The developments also delighted U.S. Rep. Mark Kirk, who has urged
the Pentagon to search for the George One and its ill-fated crew.
"We made real progress in finding these lost Americans,"
said Kirk, a Highland Park Republican. "I think it's a testament
to American men and women in uniform that we will go to any continent,
any environment, to bring you home."
Hendersin was a Wisconsin native who received his basic training
at what is now the Great Lakes Naval Training Center near North
Chicago. He served during World War II and survived the Japanese
attack on Pearl Harbor.
He died Dec. 30, 1946, when the George One grazed a ridge and exploded
over Thurston Island, just off the continent's west coast. Two other
crewmen - flight engineer Frederick W. Williams of Tennessee and
navigator Maxwell A. Lopez of Rhode Island - also died, while six
men survived. The survivors buried the victims near the wreckage.
Hendersin was in Antarctica as part of Operation Highjump, the largest
expedition ever undertaken there. The effort gave the U.S. military
experience in polar conditions at the start of the Cold War. Crews
also thoroughly mapped the continent for the first time.
Spencer and her family long have campaigned for a recovery mission,
but their pleas were rejected for years.
According to the Navy, Hendersin's body was not recovered when he
died because, at that time, the military usually did not retrieve
remains of soldiers who died overseas. Additionally, because the
men died in a peacetime accident and not in combat, the crash didn't
qualify for the federal funding that pays for recovery efforts.

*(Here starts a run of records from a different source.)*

## MgTiSb2O6 (R3m)
DFT-HSE06 results
calculated E_gap: 4.10 eV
Simulation summary

crystal; space group; system; method; result
In3 Sb1 Se10 Sn4; Pm; -; PET-OMat-S (machine-learned potential); V/N 28.3 Å3/atom
CdInAlO4; R3m; neutral O vacancy (site 1 of 4), 28-atom cell; HSE06@PBE; "calculated widest band gap in the vicinity of the Fermi level 1.970 eV; calculated HOMO-LUMO energy gap ΔEHL 1.970 eV"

Calculated properties

* reaction cyclo[C(CH2CH3)(Si)CHCHCHCH]* → (EtCp)* + Si* on Si-terminated IrSi(011) (axes b < a < c): rev-vdW-DF2 (remark: this method missed its lab check) activation barrier from the adsorbed reactant 0.47 eV
* elementary step CHCC* + * → CCC* + H* on Al<sub>3</sub>Ta(110) with Al termination: optB88-vdW//rev-vdW-DF2 (remark: not checked against measurements) reaction energy (each species adsorbed separately) 0.36 eV
* elementary step CH<sub>3</sub>CHCH* + * → CH<sub>3</sub>CHC* + H* on Al<sub>3</sub>Ti(110) with Al termination: RPBE//rev-vdW-DF2 activation barrier from the adsorbed reactant 0.46 eV
* Sn at the Σ5 (210)[001] symmetric tilt grain boundary in fcc Ir, substituting for Ir, 6.05 solute atoms per nm²: LAK + Landauer transport (remark: the same calculation in r2SCAN missed its lab check on pure metals' clean boundaries; may not be converged) specific resistance added to the clean boundary's 0.55 fΩ m², specific resistance 1.04 fΩ m², mean electron reflection probability 67.7 %, Landauer conductance per area 0.6537 ×10¹⁵ S/m²
* ZrO<sub>2</sub> with the monoclinic P21/c structure and dual cation substitution by Lu (3.12%) and Ta (3.12%), zero external stress, random alloy modelled by one Zr<sub>30</sub>LuTaO<sub>64</sub> SQS: r²SCAN (remark: not checked against measurements) mean optical permittivity 4.86
* electron-induced dipolar dissociation of gaseous SeO<sub>2</sub>Cl into O⁻ and SeOCl⁺: CCSD(T)//ωB97X-D3(BJ) (remark: not checked against measurements) thermochemical threshold energy at 0 K 10.45 eV
* orthorhombic La<sub>3</sub>Sn<sub>7</sub> (space group No. 65), at the r2SCAN equilibrium geometry, lattice constants ordered a < c < b: HSE06 + Boltzmann transport with a constant mean free path (remark: not checked against measurements) transverse orbital magnetoresistance Δρ/ρ (averaged over three axes, with field times mean free path at 100 T nm) 7.5 %, transverse orbital magnetoresistance Δρ/ρ (averaged over three axes, with field times mean free path at 1000 T nm) 130 %, longitudinal orbital magnetoresistance Δρ/ρ (averaged over three axes, with field times mean free path at 100 T nm) 3.7 %, longitudinal orbital magnetoresistance Δρ/ρ (averaged over three axes, with field times mean free path at 1000 T nm) 42 %
* SiCl<sub>3</sub> + SiH<sub>3</sub> dissociation channel of the isolated Si(SiH<sub>3</sub>)Cl<sub>3</sub> molecule: B2GP-PLYP-D3(BJ)//ωB97X-D3(BJ) (remark: not checked against measurements) bond dissociation energy at 0 K 3.28 eV
* monoclinic HfO2 (space group P21/c), P on O's site, charge 0, spin 1/2, on the O site with 3 Hf at a mean 2.08 Å, about C1 symmetry, nucleus: O with 3 Hf at 2.06 to 2.17 Å, 2.59 Å from the atom with the most spin: HSE06 (remark: this charge is never the stable one) principal ¹⁷O hyperfine value (smallest in size) -7.75 MHz, principal ¹⁷O hyperfine value (middle in size) -7.89 MHz, principal ¹⁷O hyperfine value (largest in size) -25.2 MHz, core-polarization part of the isotropic ¹⁷O hyperfine coupling 4.57 MHz
* cyclo[CH(SiI<sub>3</sub>)CHCHCHCH]* → cyclo[CH(SiI<sub>2</sub>)CHCHCHCH]* + I* on Ru/Si-terminated CsCl-type RuSi(110): rev-vdW-DF2 (remark: not checked against measurements) reaction energy (each species adsorbed separately) -2.04 eV
* gas-phase dissociative ionization e⁻ + Fe(CO)3(CNMe) → Fe(CO)3 + CNMe⁺ + 2 e⁻, CNMe: methyl isocyanide: PBE0-D3(BJ)//ωB97X-D3(BJ) (remark: not checked against measurements; a ground state's spin is unsure) thermochemical threshold energy at 0 K 12.83 eV
* gas-phase dissociative ionization e⁻ + MoCpCl(CO)3 → MoCl(CO)3 + Cp⁺ + 2 e⁻: PBE0-D3(BJ)//ωB97X-D3(BJ) (remark: not checked against measurements) thermochemical threshold energy at 0 K 11.54 eV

SnGe3Si6 (I-4m2) / GFN1-xTB (tight binding) / GH: 33.67 GPa / polycrystalline Young's modulus (Hill): 88.21 GPa / elastic stiffness c11: 127.6 GPa / elastic stiffness c12: 44.93 GPa / elastic stiffness c13: 60.82 GPa / elastic stiffness c33: 108.0 GPa
MgTiF6 (P-31c) / PET-MAD-S 1.6 (machine-learned potential) / GH: 37.83 GPa / polycrystalline Young's modulus (Hill): 83.20 GPa / elastic stiffness c11: 63.79 GPa / elastic stiffness c12: 4.91 GPa / elastic stiffness c13: 20.45 GPa / elastic stiffness c33: 111.8 GPa
Sc4Sb3Se (Cmmm, No. 65) / PET-OMAD-S (machine-learned potential) / GH: 40.72 GPa / polycrystalline Young's modulus (Hill): 102.9 GPa / Poisson's ratio (Hill): 0.264 / longitudinal sound speed in the polycrystalline material: 4.773 km s⁻¹ / polycrystalline transverse sound velocity: 2.704 km s⁻¹ / Debye temperature ΘD from the average sound velocity: 313.6 K
Cd6S3SeTe2 (Cm, No. 8) / PET-MAD-S 1.6 (machine-learned potential) / GH: 13.92 GPa / polycrystalline Young's modulus (Hill): 38.10 GPa / Poisson's ratio (Hill): 0.368 / longitudinal sound speed in the polycrystalline material: 3.559 km s⁻¹ / polycrystalline transverse sound velocity: 1.624 km s⁻¹ / Debye temperature ΘD from the average sound velocity: 177.5 K
Y3CoGaS7 (P63) / SevenNet-0 (machine-learned potential) / GH: 24.81 GPa / polycrystalline Young's modulus (Hill): 65.16 GPa / elastic stiffness c11: 84.67 GPa / elastic stiffness c12: 39.21 GPa / elastic stiffness c13: 43.19 GPa / elastic stiffness c33: 106.5 GPa
ZrNi2Sb (P63/mmc) / PET-OMat-S (machine-learned potential) / GH: 60.87 GPa / polycrystalline Young's modulus (Hill): 160.2 GPa / elastic stiffness c11: 231.0 GPa / elastic stiffness c12: 134.4 GPa / elastic stiffness c13: 96.05 GPa / elastic stiffness c33: 203.1 GPa
Ni2CoWSi5 (Imm2, No. 44) / PET-OMat-S (machine-learned potential) / GH: 50.05 GPa / polycrystalline Young's modulus (Hill): 136.1 GPa / Poisson's ratio (Hill): 0.359 / longitudinal sound speed in the polycrystalline material: 5.805 km s⁻¹ / polycrystalline transverse sound velocity: 2.722 km s⁻¹ / Debye temperature ΘD from the average sound velocity: 381.5 K
Ta13Cu3 (Amm2, No. 38) / PET-MAD-S 1.6 (machine-learned potential) / GH: 49.53 GPa / polycrystalline Young's modulus (Hill): 135.3 GPa / Poisson's ratio (Hill): 0.366 / longitudinal sound speed in the polycrystalline material: 3.878 km s⁻¹ / polycrystalline transverse sound velocity: 1.782 km s⁻¹ / Debye temperature ΘD from the average sound velocity: 232.9 K
TiMn2ZnO6 (R3, No. 146) / DFT (PBEsol) / GH: 64.38 GPa / polycrystalline Young's modulus (Hill): 172.2 GPa / elastic stiffness c11: 308.8 GPa / elastic stiffness c12: 140.6 GPa / elastic stiffness c13: 113.8 GPa / elastic stiffness c33: 246.8 GPa
FeMg4STe4 (I-4, No. 82) / PET-OMat-S (machine-learned potential) / GH: 14.05 GPa / polycrystalline Young's modulus (Hill): 37.57 GPa / elastic stiffness c11: 53.51 GPa / elastic stiffness c12: 29.10 GPa / elastic stiffness c13: 32.61 GPa / elastic stiffness c33: 50.65 GPa
ordered Sc0.2Al0.8N (Imm2, No. 44) / r2SCAN meta-GGA / GH: 98.91 GPa / polycrystalline Young's modulus (Hill): 253.8 GPa / Poisson's ratio (Hill): 0.283 / longitudinal sound speed in the polycrystalline material: 9.928 km s⁻¹ / polycrystalline transverse sound velocity: 5.460 km s⁻¹
CoTaScSi2 (C2/m, No. 12) / PET-OMat-S (machine-learned potential) / GH: 95.95 GPa / polycrystalline Young's modulus (Hill): 240.6 GPa / Poisson's ratio (Hill): 0.254 / longitudinal sound speed in the polycrystalline material: 6.178 km s⁻¹ / polycrystalline transverse sound velocity: 3.549 km s⁻¹ / Debye temperature ΘD from the average sound velocity: 477.3 K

DFT results

hybrid DFT (HSE06) run on YCuSi (P63/mmc), Ge substituting for Si (GeSi), substituted fraction x = 1/8 finished: N(E) within ~0.4 eV of EF = 0.258 states/eV per atom
rev-vdW-DF2 run on Cu2HfS3 (P21/m) finished: calculated VBM–CBM gap = 0.55 eV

Hf2ZrGeO8 (Amm2) by DFT-PBEsol (remark: doubtful) → hole effective mass (harmonic mean over directions) 1.663 m₀
KScSiO4 (P63) by DFT-PBEsol → hole effective mass (harmonic mean over directions) 2.700 m₀
trigonal YInGa2O6 (No. 164) by DFT-r2SCAN → hole effective mass (harmonic mean over directions) 2.030 m₀, G_VRH 79.50 GPa, modulus of elasticity (Hill average) 209.1 GPa, elastic stiffness coefficient c11 275.0 GPa, elastic stiffness coefficient c12 139.6 GPa
rhombohedral Mg2Cd2Zn3O7 (No. 160), +2.4% biaxial strain in the (0001) plane, other dimensions held by DFT-PBE (remark: doubtful: the gap is so narrow that the bands may be inverted) → hole effective mass (harmonic mean over directions) 0.500 m₀
W3MoO12 (I4mm), +0.75% biaxial strain in the (100) plane by DFT-PBEsol (remark: doubtful) → hole effective mass (harmonic mean over directions) 1.678 m₀
monoclinic Cu2InGaO4 (No. 10) by PBE+U (remark: doubtful) → hole effective mass (harmonic mean over directions) 1.216 m₀
rhombohedral ordered Sc0.6In0.4N (No. 166) by DFT-PBEsol → hole effective mass (harmonic mean over directions) 0.400 m₀
rhombohedral MgHgSeTe (No. 160) by PBE+D3 → hole effective mass (harmonic mean over directions) 0.147 m₀
monoclinic MgCdZn2Te4 (No. 6) by DFT-PBE → hole effective mass (harmonic mean over directions) 0.267 m₀
WO3 (P-421m), -1.2% biaxial strain in the (001) plane by DFT-PBE (remark: doubtful) → hole effective mass (harmonic mean over directions) 1.670 m₀
BaPbZr2O6 (P4/mmm), -4.5% uniaxial strain along [110] by revPBE → hole effective mass (harmonic mean over directions) 1.566 m₀, strain energy 20.48 meV atom⁻¹, uniaxial tensile stress (negative in compression) -9.652 GPa
cubic KNaSbNbO6 (No. 216), -1.5% biaxial strain in the (110) plane by DFT-PBEsol (remark: doubtful) → hole effective mass (harmonic mean over directions) 1.416 m₀
ZrSSe, sheet by DFT-PBEsol → hole effective mass (harmonic mean over directions) 0.191 m₀
hexagonal In2GaAlS6 (No. 187), at 1 GPa by DFT-PBEsol → hole effective mass (harmonic mean over directions) 0.789 m₀
LaSnScTiO6 (F-43m) by AM05 → hole effective mass (harmonic mean over directions) 0.891 m₀
monoclinic HgZn5Se6 (No. 6), +2% biaxial strain in the (001) plane by DFT-PBEsol → hole effective mass (harmonic mean over directions) 0.189 m₀, strain energy 6.381 meV atom⁻¹, average in-plane stress (tensile positive) 2.248 GPa
rhombohedral Ca8ZnCdO10 (No. 166) by DFT-PBE → hole effective mass (harmonic mean over directions) 1.163 m₀
tetragonal ordered Cd0.5Zn0.5Te (No. 115), -3% biaxial strain in the (001) plane by revTPSS → hole effective mass (harmonic mean over directions) 0.189 m₀, strain energy 11.29 meV atom⁻¹, average in-plane stress (tensile positive) -1.560 GPa
2H β-GaSe, at 0.5 GPa by r2SCAN+D3(BJ) → hole effective mass (harmonic mean over directions) 0.267 m₀ [measured: GaSe (hexagonal, P63/mmc) at ambient pressure: hole mass 0.2 m_e (along c)]
rhombohedral CdZnSn2O6 (No. 146), +3.6% shear strain between [0001] and [11-20] by DFT (LDA) (remark: doubtful) → hole effective mass (harmonic mean over directions) 2.265 m₀
H4SnN2F2 (C2/m), +2.25% shear strain between [001] and [010] by rev-vdW-DF2 (remark: doubtful) → hole effective mass (harmonic mean over directions) 1.028 m₀
cubic KCaZrNbO6 (No. 216) by DFT-PBEsol (remark: doubtful) → hole effective mass (harmonic mean over directions) 1.374 m₀
monoclinic Ti2SiO6 (No. 5), -1% uniaxial strain along [001] by DFT-PBE (remark: doubtful) → hole effective mass (harmonic mean over directions) 2.082 m₀
trigonal ScLuGa2O6 (No. 164), on the lattice of ScLuAl2O6 by DFT-PBE → hole effective mass (harmonic mean over directions) 1.068 m₀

r2SCAN + Landauer transport run on the N-terminated rock-salt TaN(111) / CsCl-type NiAl(110) junction, listed from the bottom up, matched at 11:8 surface cells, strained by up to 1.8%, each crystal's close-packed rows turned from the last one's by 8° (remark: this method missed its lab check on sharp joins of pure metals; an idealized interface) finished: area-normalized resistance = 4.03 fΩ m², average electron backscattering probability at the interface for incidence from the lower TaN = 87.6 %, averaged electron reflection probability from the overlying NiAl side = 79.8 %, areal Landauer conductance = 0.2079 ×10¹⁵ S/m²
DFT-r2SCAN run on Cu [Fm-3m], Sc on Cu's site at the top of the slip by 1/2[1-10] on (110) (remark: not checked against measurements; the reference site may not be converged) finished: segregation energy at the site closest to the fault plane (negative = bound) = -0.275 eV
LAK on r2SCAN geometries run on a-InGaZnO (In:Ga:Zn = 3:1:1), Zn atom (bonded to 5 O; 2.21 Å from the defect) at an O vacancy (charge +2; the missing O was bonded to 2 In and 2 Zn; nearest metals Zn at 2.2 Å, In at 2.4 Å, In at 2.5 Å, Zn at 2.7 Å and Ga at 3.4 Å) (remark: such values missed their lab check; a learned potential made the glass) finished: ⁶⁷Zn quadrupole coupling constant (C_Q) = 24.9 MHz
ωB97M-V//ωB97X-D3(BJ) run on gaseous InH(OSiMe3), name: hydrido(trimethylsiloxo)indium (remark: not checked against measurements) finished: electron affinity E(optimized neutral) − E(optimized anion) = 2.05 eV
HSE06 on r2SCAN geometries run on SiC [P6_3mc], 4H polytype, in shear on (10-10) along [-12-10], other stresses relaxed (remark: the same calculation in r2SCAN missed its lab check) finished: τ_ideal (est. at r2SCAN γ_peak) = 38.8 GPa
r2SCAN on r2SCAN+rVV10 geometries run on InGaZnO4 (amorphous, bare surface), C atom (bonded to 3 H and C; C-C 1.52 Å) of intact adsorbed AlMe2(OiPr), coverage 0.86 per nm² (remark: one small patch, and a learned potential made the glass) finished: Bader atomic charge q(C) in the electronic ground state = -0.03 e, q_Bader(C) with the core hole (hole charge included) = -1.11 e, Bader electron gain ΔN of the adsorbate in response to core ionization (overestimates the transferred charge) = 0.11
transition-state theory on ωB97M-V//r2SCAN+rVV10 run on a-HfO2 with an OH site density of 6.7 sites/nm², (cyclopentadienyl)tris(dimethylamido)hafnium adsorbed on a full inhibitor layer of trimethoxy(propyl)silane (bound by Si(nPr)(OMe)3 + H* → SiC5H13O2* + CH4O; 2.5 per nm²), less one molecule per cell,, 1.19 nm² cell (remark: not checked against measurements; one patch of a glass that a learned potential made; with estimated vibrations) finished: activation energy for molecular desorption from the Arrhenius equation at 250 °C = 1.07 eV, lg(k_des/s⁻¹), molecular desorption, T = 150 °C = 6.3, lg(k_des/s⁻¹), molecular desorption, T = 250 °C = 8.8, lg(k_des/s⁻¹), molecular desorption, T = 350 °C = 10.4
DFT-HSE06 run on W adatom on free-standing monolayer 2H-MoTe2 (remark: the same atoms are lower as another defect; not checked against measurements) finished: binding energy of the free neutral atom to the sheet (positive if bound) = 1.09 eV
r2SCAN+rVV10//rev-vdW-DF2 run on adlayer of MoCp on Mo(321), 1.67 nm² cell (remark: not checked against measurements; a forced packing, past saturation) finished: average formation energy per adsorbate at a coverage of 4.8 nm⁻², relative to bulk Mo and gas-phase CH4 and H2 = 5.50 eV
DFT-r2SCAN run on monoclinic ZrO2 [P21/c], Be on Zr's site, charge -2, atom: Zr with 7 O at 2.03 to 2.32 Å and 1 Be at 2.63 Å, 2.6 Å from the defect finished: ground-state q_Bader(Zr) = 2.63 e, defect-induced change in the Bader charge on zirconium = -0.03 e
HSE06-D3(BJ)//r2SCAN+rVV10 run on H-terminated Si(111) (one H per surface Si atom), etch step (*Si)SiHF2 + H2O(g) → *SiH + SiHF2(OH)(g) (H2O breaking the last Si-Si back bond), 1.15 nm² cell (remark: not checked against measurements) finished: reactant adsorption energy (negative if bound) = -0.21 eV, net energy change from isolated reactants to isolated products = -0.79 eV, ΔE (separated reactants → adsorbed products) = -1.01 eV, energy required to desorb the volatile reaction product = 0.21 eV
DD-PBE0 run on interstitial O in a non-crystalline In-Ga-Zn mixed oxide (In:Ga:Zn = 4:1:1 by moles of metal), at a site where it rests at charge 0 as a peroxide ion, with O bonded to In at 2.10 Å, In at 2.37 Å, and O bonded to In at 2.23 Å, In at 2.28 Å (remark: a learned potential made the glass; not checked against measurements, and a related check on crystals missed; one site in one model) finished: transition level ε(2−/0) measured down from the CBM = 1.26 eV, transition level ε(2−/0) measured from the VBM = 1.80 eV
DFT-PBEsol run on wurtzite GaN containing 4.17 at.% boron relative to total cations, (0001) film at +2% biaxial strain, one quasi-random Ga46B2N48 cell (remark: not checked against measurements) finished: a-axis length = 3.219 Å, unit-cell dimension along the c axis = 5.095 Å
r2SCAN+rVV10//rev-vdW-DF2 run on the reaction Ru(cod)(CO)3(g) + 8 NH3(g) → Ru(s) + 8 HCN(g) + 3 CO(g) + 14 H2(g), cod: 1,5-cyclooctadiene (remark: this method missed its lab check, putting depositions too far uphill) finished: ΔE_elec of reaction = 22.24 eV, reaction free energy ΔG(T = 200 °C, pi = 1 bar for each gas) = 8.29 eV, reaction free energy ΔG(T = 300 °C, pi = 1 bar for each gas) = 6.10 eV, reaction free energy ΔG(T = 400 °C, pi = 1 bar for each gas) = 3.87 eV
DFT-r2SCAN run on wurtzite ZnO [P63mc], F on O's site next to a vacancy of O, charge +1, atom: F with 4 Zn at 2.14 to 2.32 Å, part of the defect finished: ground-state q_Bader(F) = -0.80 e
rev-vdW-DF2//r2SCAN+rVV10 run on a-Al2O3 with an OH site density of 7.2 sites/nm², MoOF4 adsorbed on a full inhibitor layer of (dimethylamino)trimethylsilane (bound by SiMe3(NMe2) + H* → SiC3H9* + C2H7N; 2.7 per nm²), less one molecule per cell,, 1.11 nm² cell (remark: not checked against measurements; one patch of a glass that a learned potential made; the slab has a lower form) finished: energy change on adsorption of the intact molecule (negative if bound) = -1.22 eV
rev-vdW-DF2//r2SCAN+rVV10 run on initially bare CoSi2(111), ending in a Si-Co-Si trilayer, after adsorbing 12.8 F per nm², reaction HF(g) → F(surface) + 1/2 H2(g), 1.10 nm² cell (remark: not checked against measurements; a rebuilt layer, which a real surface needn't reach) finished: integral reaction energy at this coverage, averaged from zero coverage = -1.30 eV
CCSD(T)//PBE0-D3(BJ) run on gas-phase reaction SiH3OCH3 → SiH2OCH3 + H (remark: not checked against measurements) finished: molar enthalpy of reaction at 298 K = 387.9 kJ/mol
HSE06+rVV10 on r2SCAN+rVV10 geometries run on Ag adatom on a free-standing 1H-MoS2 monolayer with a single top-side S vacancy, biaxially stretched by 2%, where it lands from above, in a periodic sheet of 80 atoms finished: top filled electronic level, measured from the vacuum level on the side where the atom sits = -5.63 eV, ε_LUMO relative to E_vac on the atom's side = -4.74 eV
r2SCAN + spin-orbit coupling run on Zr-Bi compound ZrBi2 [Pnnm], r2SCAN structure, axes c < a < b (remark: without dispersion, so weakly bound layers or chains may lie too far apart) finished: ballistic conductance per unit area across the (001) plane = 0.0845 ×10¹⁵ S/m², ballistic conductance per unit area across the (100) plane = 0.0523 ×10¹⁵ S/m², ballistic conductance per unit area across the (010) plane = 0.0887 ×10¹⁵ S/m², ballistic conductance per unit area across the (110) plane = 0.0662 ×10¹⁵ S/m², ballistic conductance per unit area across the (101) plane = 0.0823 ×10¹⁵ S/m², ballistic conductance per unit area across the (011) plane = 0.0865 ×10¹⁵ S/m²
r2SCAN with semicore states run on a-InGaZnO (In:Ga:Zn = 10:1:1), O atom (bonded to 3 In and 1 Zn at 2.07 to 2.34 Å), defect-free, quenched sample 3 (remark: such values missed their lab check; a learned potential made the glass; the sign means little, as η is near 1) finished: ¹⁷O quadrupolar coupling constant C_Q = -1.49 MHz
HSE06-D3(BJ)//r2SCAN+rVV10 run on amorphous Ta2O5 with 4.7 OH per nm², reaction O-[C3H9Si]* + Hf(NMe2)4 → O-Hf(NMe2)3* + [C3H9Si]NMe2 (Hf(NMe2)4 = tetrakis(dimethylamido)hafnium) at a full inhibitor layer of (dimethylamino)trimethylsilane (bound by SiMe3(NMe2) + H* → SiC3H9* + C2H7N; 3.9 per nm²), 1.27 nm² cell (remark: not checked against measurements; from a constrained structure, not a true saddle; one patch of a glass that a learned potential made; the slab has a lower form) finished: apparent barrier (transition state vs. separated reactants) = 2.54 eV, activation barrier relative to the adsorbed state = 3.30 eV
transition-state theory on r2SCAN+rVV10 run on a-SiO2 with an OH site density of 4.1 sites/nm², reaction Ru(PhEt)(Et-chd) → Ru(PhEt)* + Et-chd (Ru(PhEt)(Et-chd) = (1-ethyl-1,4-cyclohexadiene)(ethylbenzene)ruthenium) at a full inhibitor layer of trimethoxy(propyl)silane (bound by Si(nPr)(OMe)3 + H* → SiC5H13O2* + CH4O; 2.8 per nm²), less one molecule per cell,, 1.45 nm² cell, gas at 10 Pa (remark: not checked against measurements; no saddle was found; one patch of a glass that a learned potential made; the products lie above the transition state; the slab has a lower form; with estimated vibrations) finished: log10(net TOF / s⁻¹) at 150 °C, without competing reactions = -28.9, log10(net TOF / s⁻¹) at 250 °C, without competing reactions = -22.6, log10(net TOF / s⁻¹) at 350 °C, without competing reactions = -18.3
DFT-PBEsol run on rutile-structured TiO2 with Sb-for-Ti and N-for-O substitutions (1 and 1, respectively, per 8-f.u. supercell), lowest arrangement found, stress-free, space group Imm2, the ideal rutile cell's axes a ≤ b, single domain at 0 K and fixed strain (remark: the same calculation in r2SCAN+rVV10 missed its lab check; functionals disagree on how polar it is; the cell is polar, so this may be a frozen ferroelectric's response; undoped rutile TiO2 comes out much too soft) finished: orientationally averaged static dielectric constant = 158, static dielectric tensor component εaa = 115, static permittivity εb = 115, static dielectric constant along c = 244
LDA on PBEsol geometries run on hafnium nitride HfN [Fm-3m], random substitution of hafnium by silicon, 12.0 per 100 lattice sites, or 24% of the Hf sites (remark: the lattice partly rebuilt itself on relaxing; not fully relaxed) finished: DOS at EF = 0.26 states/(eV atom)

Questions also were raised about whether the bodies could be recovered
safely.
Spencer's efforts gained momentum in 2003, however, after a Daily
Herald story about the crash prompted assistance from Kirk. That
August, the Navy said it would study whether to recover the George
One and the remains.
Then, last month, an airborne mission involving NASA scientists
and the government of Chile, which regularly does scientific research
in that region of Antarctica, made four passes over Thurston Island
with a scanning laser and radar equipment, Mullins said.
The scans picked up an object under the ice that could be the George
One. No one has come up with an alternative explanation for the
signals, which still need to be thoroughly studied, Mullins said.
Mullins said he believes the George One and the crew members buried
on Thurston Island can be positively located and recovered. Additional
radar scans would be needed as well as an on-the-ground drilling
effort, he said.
Such a mission could take two years or more, Mullins said. He's
encouraged by a similar effort this past August in Greenland that
recovered the remains of Navy airmen lost in a 1962 plane crash.
"It's the sort of thing that seems to grab everybody's attention,"
Mullins said of the George One mystery. "I think it's the human
aspect of the story."
Kirk, himself a Naval Reserve officer, said he hopes the mission
moves forward. He credited Spencer and her family for persevering
in their campaign to recover the George One.
"Sometimes (government) moves slowly, but we are a democracy
and eventually your voice gets heard," he said.